## [Task directions]
According to the document text on Hurricanes Katrina and Rita, how many schools has the Recovery School District of Louisiana re-opened since Katrina? Please answer in one sentence.

## [Document text]
== Segment start ==

Hurricanes Katrina and Rita

    H.R. 3021 provides additional support for Gulf Coast 
schools still recovering from damage caused by Hurricanes 
Katrina and Rita. The Gulf region, primarily New Orleans, has 
hundreds of millions of dollars in unmet school modernization, 
renovation, repair and construction need as a result of 
Hurricanes Katrina and Rita.
    Prior to the impacts of Hurricanes Katrina and Rita, the 
Recovery School District of Louisiana (RSD) already had a 
deferred maintenance infrastructure deficit of approximately $1 
billion. The hurricanes wrought an additional $800 million in 
damage to the district's schools. Since Katrina, the district 
has re-opened sixty-three schools, serving approximately 26,000 
students. Last year, it opened more than ten modular school 
facilities, spending more than $90 million of Federal Emergency 
Management Agency (FEMA) funds for this purpose. During the 
2006-2007 school year, the district did not have the physical 
seat capacity for students and had a months-long ``waiting 
list'' for students to enter public schools. In the period of 
February through April 2008, more than 1,000 students returned 
to New Orleans schools.

== Segment end ==

## [Records]
== Segment start ==

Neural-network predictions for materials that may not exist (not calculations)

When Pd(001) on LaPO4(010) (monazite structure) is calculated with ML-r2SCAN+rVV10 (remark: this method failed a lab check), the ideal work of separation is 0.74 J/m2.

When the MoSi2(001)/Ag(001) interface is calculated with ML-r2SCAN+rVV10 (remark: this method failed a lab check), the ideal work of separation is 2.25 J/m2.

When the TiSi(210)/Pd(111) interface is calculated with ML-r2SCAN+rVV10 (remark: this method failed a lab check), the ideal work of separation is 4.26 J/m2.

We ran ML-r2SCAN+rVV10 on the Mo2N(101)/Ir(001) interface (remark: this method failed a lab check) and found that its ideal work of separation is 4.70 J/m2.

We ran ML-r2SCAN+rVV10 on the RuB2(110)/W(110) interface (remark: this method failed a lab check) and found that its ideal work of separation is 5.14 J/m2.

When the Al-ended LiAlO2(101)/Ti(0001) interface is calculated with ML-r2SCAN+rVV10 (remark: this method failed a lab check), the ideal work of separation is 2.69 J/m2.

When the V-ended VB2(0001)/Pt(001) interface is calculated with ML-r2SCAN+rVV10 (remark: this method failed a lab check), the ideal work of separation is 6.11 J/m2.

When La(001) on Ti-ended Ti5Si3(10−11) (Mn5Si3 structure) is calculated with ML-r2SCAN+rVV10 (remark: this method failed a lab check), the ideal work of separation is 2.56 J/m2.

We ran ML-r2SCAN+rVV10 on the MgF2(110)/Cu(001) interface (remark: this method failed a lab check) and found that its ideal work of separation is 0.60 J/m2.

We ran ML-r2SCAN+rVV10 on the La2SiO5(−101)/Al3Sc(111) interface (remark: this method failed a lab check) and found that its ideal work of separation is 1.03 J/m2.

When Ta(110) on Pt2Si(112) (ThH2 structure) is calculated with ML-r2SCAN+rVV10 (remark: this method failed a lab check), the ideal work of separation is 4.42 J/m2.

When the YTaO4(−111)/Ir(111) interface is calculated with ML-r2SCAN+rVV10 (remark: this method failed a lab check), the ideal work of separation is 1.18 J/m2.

== Segment end ==

## [Finished task]
The district has re-opened sixty-three schools since Katrina.